▶ WHAT THIS TASK INVOLVES: Give back exactly the stretch of data below from the line holding "PBEsol | - | 0.13 |" through the line holding "doubtful | 0.86 |", both ends included, and leave the remaining lines out.

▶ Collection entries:
· · · · ·

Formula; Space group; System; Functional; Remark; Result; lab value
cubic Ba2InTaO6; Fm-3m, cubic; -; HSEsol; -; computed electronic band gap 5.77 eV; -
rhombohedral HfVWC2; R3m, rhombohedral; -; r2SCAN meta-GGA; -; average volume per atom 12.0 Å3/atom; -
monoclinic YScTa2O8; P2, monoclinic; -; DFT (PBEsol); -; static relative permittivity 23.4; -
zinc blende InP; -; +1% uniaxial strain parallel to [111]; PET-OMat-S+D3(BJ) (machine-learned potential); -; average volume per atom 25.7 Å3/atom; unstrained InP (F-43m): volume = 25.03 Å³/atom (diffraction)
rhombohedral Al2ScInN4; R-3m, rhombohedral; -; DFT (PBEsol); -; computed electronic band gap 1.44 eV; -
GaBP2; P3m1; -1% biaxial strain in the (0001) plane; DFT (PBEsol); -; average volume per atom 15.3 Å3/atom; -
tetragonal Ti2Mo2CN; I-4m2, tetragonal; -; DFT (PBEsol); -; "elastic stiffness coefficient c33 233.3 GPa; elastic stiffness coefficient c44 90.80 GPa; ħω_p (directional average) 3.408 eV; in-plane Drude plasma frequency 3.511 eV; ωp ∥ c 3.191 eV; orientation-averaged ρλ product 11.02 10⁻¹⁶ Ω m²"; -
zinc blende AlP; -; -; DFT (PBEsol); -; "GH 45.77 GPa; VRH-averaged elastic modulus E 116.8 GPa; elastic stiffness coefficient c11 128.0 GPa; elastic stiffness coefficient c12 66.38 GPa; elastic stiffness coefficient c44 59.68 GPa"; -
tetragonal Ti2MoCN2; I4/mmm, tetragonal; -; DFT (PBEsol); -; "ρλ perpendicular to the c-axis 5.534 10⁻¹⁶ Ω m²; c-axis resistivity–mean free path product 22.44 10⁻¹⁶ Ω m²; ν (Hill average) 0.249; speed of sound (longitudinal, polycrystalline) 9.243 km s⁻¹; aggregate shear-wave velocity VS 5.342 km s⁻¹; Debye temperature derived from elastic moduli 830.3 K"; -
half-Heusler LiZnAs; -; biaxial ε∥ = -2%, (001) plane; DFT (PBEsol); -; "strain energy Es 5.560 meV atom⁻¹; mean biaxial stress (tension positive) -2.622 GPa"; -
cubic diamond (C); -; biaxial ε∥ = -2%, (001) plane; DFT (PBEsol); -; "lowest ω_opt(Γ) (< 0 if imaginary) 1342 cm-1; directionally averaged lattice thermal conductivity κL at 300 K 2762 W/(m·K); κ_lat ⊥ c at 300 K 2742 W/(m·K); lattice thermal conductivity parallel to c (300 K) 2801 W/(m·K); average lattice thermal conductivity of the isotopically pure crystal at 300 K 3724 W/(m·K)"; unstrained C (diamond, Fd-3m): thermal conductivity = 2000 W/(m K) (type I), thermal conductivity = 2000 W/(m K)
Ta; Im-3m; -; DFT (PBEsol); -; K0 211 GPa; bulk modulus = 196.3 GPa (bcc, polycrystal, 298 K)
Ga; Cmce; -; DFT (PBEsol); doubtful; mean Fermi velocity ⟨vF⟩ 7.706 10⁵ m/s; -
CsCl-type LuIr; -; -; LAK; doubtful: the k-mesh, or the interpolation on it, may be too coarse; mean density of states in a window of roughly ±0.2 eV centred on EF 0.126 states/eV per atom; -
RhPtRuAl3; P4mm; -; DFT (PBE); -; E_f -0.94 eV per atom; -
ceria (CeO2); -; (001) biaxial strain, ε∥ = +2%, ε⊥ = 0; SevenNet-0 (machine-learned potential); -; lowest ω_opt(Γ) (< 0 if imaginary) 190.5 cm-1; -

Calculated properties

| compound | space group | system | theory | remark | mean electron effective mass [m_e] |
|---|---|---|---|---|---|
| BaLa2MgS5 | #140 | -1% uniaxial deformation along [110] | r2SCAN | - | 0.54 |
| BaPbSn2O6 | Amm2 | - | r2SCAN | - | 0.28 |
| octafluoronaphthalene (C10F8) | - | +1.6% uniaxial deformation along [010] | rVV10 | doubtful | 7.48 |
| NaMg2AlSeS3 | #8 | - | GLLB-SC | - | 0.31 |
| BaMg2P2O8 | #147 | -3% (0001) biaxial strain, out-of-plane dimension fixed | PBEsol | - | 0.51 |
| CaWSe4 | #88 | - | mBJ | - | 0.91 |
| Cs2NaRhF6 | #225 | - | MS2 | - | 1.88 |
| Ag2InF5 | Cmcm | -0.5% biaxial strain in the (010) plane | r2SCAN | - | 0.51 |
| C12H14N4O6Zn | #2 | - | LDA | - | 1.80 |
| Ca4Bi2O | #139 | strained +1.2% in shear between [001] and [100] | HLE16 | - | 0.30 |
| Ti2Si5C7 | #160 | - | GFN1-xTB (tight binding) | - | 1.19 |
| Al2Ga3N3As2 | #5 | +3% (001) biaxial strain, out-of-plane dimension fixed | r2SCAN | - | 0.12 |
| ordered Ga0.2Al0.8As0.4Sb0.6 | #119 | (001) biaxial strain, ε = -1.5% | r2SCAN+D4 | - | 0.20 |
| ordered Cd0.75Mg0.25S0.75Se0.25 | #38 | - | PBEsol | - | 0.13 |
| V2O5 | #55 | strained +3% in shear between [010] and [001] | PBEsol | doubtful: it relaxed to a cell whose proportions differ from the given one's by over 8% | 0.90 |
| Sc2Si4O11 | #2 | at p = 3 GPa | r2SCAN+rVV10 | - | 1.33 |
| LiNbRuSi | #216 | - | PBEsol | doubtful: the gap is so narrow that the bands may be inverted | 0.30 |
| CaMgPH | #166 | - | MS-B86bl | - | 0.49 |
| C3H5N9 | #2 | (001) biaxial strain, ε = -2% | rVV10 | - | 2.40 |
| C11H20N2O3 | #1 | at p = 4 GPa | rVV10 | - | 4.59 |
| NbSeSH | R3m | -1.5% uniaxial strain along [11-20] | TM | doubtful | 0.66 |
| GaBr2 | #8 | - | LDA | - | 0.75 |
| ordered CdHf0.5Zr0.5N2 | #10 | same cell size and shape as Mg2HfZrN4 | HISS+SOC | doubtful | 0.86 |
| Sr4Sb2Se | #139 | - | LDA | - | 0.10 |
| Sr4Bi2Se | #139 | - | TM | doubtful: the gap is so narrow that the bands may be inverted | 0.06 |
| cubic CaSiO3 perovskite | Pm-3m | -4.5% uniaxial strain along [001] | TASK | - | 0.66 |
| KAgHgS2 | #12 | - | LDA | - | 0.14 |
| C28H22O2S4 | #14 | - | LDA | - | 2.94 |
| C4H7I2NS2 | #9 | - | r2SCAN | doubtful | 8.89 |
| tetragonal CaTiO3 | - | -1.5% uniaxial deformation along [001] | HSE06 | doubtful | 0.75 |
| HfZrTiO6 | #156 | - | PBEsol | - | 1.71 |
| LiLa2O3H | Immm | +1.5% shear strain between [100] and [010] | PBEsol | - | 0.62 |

· · · · ·

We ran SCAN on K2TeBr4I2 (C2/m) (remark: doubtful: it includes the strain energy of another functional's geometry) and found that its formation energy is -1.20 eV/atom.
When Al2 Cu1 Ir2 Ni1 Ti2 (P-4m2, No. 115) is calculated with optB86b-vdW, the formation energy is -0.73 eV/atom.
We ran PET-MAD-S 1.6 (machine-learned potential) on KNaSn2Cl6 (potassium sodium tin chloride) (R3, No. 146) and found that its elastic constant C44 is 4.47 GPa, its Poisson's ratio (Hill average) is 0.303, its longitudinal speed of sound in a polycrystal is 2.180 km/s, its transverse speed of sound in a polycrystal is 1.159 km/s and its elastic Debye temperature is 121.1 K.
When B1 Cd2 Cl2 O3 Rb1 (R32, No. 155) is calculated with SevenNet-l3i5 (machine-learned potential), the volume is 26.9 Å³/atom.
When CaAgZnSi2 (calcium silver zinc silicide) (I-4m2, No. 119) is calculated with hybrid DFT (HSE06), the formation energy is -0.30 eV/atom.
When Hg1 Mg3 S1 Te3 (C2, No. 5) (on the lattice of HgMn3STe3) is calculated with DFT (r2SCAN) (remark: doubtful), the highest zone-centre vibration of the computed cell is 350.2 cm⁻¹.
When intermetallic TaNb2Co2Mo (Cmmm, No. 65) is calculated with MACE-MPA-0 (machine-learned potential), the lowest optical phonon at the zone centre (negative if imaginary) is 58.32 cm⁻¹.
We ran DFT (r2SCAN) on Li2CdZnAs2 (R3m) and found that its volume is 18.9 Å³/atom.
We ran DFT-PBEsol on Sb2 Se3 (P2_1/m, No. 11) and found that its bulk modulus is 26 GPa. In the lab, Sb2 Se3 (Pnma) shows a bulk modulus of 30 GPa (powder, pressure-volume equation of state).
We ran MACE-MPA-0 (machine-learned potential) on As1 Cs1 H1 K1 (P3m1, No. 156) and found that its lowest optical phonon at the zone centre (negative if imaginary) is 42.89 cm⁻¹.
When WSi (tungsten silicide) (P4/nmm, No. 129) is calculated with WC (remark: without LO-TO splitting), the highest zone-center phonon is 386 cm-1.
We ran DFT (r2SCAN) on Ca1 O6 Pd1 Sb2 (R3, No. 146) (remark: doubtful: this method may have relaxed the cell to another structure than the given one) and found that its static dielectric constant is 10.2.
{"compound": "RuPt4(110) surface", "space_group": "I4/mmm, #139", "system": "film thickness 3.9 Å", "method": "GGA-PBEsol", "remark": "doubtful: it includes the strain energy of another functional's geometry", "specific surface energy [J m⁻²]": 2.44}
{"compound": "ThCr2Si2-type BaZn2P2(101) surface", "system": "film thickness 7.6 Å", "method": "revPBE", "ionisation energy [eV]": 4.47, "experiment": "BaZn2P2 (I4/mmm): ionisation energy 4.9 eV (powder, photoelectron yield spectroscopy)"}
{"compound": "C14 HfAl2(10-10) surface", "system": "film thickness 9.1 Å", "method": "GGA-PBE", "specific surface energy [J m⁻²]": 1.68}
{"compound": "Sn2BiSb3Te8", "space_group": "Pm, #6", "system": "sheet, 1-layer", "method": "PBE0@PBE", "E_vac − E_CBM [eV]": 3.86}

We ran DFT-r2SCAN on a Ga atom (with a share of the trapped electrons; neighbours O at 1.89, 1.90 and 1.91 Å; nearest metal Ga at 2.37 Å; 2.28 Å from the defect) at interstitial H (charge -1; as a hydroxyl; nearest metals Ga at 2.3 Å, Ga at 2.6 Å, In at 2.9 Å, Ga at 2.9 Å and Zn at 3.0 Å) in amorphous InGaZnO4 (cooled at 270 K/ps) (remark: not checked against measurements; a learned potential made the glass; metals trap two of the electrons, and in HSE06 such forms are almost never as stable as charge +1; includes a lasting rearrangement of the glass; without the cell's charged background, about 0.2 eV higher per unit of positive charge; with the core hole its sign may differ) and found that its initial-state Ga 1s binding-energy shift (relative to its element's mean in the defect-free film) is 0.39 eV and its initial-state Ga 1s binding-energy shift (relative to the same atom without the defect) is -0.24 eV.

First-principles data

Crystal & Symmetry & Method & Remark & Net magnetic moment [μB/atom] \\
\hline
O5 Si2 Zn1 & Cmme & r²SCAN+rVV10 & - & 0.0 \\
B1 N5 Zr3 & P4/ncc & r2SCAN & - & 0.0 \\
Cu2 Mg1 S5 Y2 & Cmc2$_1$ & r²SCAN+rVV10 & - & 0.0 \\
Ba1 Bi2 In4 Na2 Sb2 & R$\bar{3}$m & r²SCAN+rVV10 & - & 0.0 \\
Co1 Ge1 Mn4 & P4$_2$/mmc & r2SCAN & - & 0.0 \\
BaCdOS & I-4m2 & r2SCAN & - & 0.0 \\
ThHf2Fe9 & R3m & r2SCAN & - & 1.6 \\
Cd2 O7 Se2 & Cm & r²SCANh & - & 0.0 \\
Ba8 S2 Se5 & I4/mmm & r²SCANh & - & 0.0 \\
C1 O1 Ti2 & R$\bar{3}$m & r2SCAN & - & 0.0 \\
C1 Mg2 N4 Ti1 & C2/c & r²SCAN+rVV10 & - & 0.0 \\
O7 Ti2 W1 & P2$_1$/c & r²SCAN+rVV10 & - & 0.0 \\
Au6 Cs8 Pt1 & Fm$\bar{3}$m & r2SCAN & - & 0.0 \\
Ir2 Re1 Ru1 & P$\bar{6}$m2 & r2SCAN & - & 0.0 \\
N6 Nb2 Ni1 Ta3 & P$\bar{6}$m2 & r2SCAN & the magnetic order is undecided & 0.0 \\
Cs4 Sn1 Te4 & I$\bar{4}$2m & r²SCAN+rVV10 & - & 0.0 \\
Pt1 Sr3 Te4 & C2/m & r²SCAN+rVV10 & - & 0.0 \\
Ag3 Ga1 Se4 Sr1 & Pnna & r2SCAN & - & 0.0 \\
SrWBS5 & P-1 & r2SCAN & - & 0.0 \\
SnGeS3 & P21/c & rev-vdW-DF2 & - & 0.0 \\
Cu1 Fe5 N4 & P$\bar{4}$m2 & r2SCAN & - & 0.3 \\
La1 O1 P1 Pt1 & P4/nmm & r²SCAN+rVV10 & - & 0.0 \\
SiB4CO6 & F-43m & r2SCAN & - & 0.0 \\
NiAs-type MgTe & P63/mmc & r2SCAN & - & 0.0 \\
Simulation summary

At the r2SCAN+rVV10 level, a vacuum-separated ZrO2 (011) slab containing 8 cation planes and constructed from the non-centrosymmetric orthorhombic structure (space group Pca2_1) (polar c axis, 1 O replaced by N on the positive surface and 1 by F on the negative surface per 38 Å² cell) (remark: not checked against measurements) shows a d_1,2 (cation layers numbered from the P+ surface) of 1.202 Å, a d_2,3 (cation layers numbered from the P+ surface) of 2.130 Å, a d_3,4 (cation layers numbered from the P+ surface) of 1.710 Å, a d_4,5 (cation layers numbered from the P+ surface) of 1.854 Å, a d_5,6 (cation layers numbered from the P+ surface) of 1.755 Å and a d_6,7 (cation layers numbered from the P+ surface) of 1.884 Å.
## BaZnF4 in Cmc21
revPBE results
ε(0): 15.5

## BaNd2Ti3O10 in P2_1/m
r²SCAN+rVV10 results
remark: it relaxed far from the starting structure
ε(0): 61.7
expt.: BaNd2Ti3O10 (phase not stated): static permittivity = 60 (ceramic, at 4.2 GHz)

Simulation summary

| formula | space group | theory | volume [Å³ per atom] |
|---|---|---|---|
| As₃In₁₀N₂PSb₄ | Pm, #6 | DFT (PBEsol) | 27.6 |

· · · · ·

▶ EXPECTED ANSWER:
| ordered Cd0.75Mg0.25S0.75Se0.25 | #38 | - | PBEsol | - | 0.13 |
| V2O5 | #55 | strained +3% in shear between [010] and [001] | PBEsol | doubtful: it relaxed to a cell whose proportions differ from the given one's by over 8% | 0.90 |
| Sc2Si4O11 | #2 | at p = 3 GPa | r2SCAN+rVV10 | - | 1.33 |
| LiNbRuSi | #216 | - | PBEsol | doubtful: the gap is so narrow that the bands may be inverted | 0.30 |
| CaMgPH | #166 | - | MS-B86bl | - | 0.49 |
| C3H5N9 | #2 | (001) biaxial strain, ε = -2% | rVV10 | - | 2.40 |
| C11H20N2O3 | #1 | at p = 4 GPa | rVV10 | - | 4.59 |
| NbSeSH | R3m | -1.5% uniaxial strain along [11-20] | TM | doubtful | 0.66 |
| GaBr2 | #8 | - | LDA | - | 0.75 |
| ordered CdHf0.5Zr0.5N2 | #10 | same cell size and shape as Mg2HfZrN4 | HISS+SOC | doubtful | 0.86 |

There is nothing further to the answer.